Working from the records below, repeat exactly the lines starting at the line that contains "Calculated properties" and ending at the line that contains "C13 116 GPa", inclusive.

Source data

+++++

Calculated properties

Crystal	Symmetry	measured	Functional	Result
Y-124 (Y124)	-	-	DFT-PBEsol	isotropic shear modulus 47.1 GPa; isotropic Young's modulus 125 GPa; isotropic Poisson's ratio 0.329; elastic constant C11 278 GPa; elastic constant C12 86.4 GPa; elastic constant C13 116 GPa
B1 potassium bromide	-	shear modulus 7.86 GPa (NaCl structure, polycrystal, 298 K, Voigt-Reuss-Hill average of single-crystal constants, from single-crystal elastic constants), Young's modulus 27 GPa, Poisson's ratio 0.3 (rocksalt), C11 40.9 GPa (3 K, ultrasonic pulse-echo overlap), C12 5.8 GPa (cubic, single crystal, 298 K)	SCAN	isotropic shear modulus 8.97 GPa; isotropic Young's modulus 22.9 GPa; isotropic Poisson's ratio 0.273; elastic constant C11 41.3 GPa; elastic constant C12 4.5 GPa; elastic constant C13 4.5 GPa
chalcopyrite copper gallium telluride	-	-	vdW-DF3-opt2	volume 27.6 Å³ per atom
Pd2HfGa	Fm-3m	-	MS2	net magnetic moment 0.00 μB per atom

+++++

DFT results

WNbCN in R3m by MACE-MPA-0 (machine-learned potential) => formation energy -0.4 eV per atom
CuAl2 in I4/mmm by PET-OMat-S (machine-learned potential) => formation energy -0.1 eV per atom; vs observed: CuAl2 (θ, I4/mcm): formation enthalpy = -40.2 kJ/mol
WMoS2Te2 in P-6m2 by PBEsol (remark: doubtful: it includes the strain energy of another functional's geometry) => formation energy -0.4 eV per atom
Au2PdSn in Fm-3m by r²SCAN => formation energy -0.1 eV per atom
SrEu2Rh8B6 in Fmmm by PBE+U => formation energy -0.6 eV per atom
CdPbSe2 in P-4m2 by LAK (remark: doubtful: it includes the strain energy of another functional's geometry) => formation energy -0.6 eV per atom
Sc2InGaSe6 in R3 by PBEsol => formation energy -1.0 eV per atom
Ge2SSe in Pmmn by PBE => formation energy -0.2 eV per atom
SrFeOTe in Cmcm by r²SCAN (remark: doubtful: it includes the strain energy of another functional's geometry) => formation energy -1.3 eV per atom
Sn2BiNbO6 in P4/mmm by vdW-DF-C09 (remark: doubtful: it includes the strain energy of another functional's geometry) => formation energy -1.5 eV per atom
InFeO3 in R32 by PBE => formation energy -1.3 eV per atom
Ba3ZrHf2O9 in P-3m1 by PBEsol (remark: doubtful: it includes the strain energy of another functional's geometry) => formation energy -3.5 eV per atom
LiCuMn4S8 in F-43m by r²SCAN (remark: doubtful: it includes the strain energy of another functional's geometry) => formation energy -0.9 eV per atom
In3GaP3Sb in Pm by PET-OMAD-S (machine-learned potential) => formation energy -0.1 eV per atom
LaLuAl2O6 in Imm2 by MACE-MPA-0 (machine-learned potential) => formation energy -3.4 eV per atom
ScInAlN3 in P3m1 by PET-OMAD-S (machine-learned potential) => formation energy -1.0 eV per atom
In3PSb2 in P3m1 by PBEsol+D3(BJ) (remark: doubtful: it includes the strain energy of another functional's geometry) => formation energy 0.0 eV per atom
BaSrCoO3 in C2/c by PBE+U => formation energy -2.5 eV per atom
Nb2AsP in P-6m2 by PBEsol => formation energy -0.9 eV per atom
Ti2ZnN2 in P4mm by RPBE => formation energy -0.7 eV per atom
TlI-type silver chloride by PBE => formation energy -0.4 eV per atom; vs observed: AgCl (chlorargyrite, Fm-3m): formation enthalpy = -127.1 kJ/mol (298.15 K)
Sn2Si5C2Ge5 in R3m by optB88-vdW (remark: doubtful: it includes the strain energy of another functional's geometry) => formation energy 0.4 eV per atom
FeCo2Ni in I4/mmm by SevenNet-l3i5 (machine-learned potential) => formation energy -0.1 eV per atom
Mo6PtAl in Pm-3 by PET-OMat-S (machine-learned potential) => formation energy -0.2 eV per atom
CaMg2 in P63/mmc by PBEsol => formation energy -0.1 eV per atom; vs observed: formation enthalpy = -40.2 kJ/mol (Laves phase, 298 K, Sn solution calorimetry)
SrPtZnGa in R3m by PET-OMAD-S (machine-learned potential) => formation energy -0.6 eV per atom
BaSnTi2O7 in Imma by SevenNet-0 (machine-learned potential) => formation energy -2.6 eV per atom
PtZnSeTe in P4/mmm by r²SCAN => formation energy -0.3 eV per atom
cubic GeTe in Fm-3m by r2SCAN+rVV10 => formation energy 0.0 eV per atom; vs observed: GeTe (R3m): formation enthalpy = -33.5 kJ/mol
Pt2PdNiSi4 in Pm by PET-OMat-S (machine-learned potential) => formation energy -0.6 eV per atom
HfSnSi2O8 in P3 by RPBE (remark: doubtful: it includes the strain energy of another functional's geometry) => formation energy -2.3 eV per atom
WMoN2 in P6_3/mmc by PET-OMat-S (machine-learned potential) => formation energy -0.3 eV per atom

+++++

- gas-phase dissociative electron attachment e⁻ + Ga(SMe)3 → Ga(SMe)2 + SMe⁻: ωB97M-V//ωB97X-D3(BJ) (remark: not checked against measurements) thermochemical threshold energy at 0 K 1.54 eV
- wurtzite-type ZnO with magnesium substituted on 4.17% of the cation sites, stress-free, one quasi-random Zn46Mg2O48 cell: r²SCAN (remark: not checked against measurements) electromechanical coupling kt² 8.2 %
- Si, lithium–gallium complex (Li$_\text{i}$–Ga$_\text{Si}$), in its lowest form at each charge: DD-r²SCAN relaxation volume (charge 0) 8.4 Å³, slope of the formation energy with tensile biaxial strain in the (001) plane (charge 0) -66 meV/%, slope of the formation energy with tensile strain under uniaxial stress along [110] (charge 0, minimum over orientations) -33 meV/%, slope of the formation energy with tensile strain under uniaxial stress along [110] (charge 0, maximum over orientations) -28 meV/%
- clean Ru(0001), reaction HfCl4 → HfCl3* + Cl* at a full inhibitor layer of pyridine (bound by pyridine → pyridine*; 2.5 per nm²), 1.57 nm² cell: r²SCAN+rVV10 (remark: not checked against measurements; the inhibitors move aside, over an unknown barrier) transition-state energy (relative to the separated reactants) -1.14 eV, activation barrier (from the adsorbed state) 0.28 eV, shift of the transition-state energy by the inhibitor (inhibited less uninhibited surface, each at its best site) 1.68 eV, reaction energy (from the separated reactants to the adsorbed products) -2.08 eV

+++++

Result of this task
Calculated properties

Crystal	Symmetry	measured	Functional	Result
Y-124 (Y124)	-	-	DFT-PBEsol	isotropic shear modulus 47.1 GPa; isotropic Young's modulus 125 GPa; isotropic Poisson's ratio 0.329; elastic constant C11 278 GPa; elastic constant C12 86.4 GPa; elastic constant C13 116 GPa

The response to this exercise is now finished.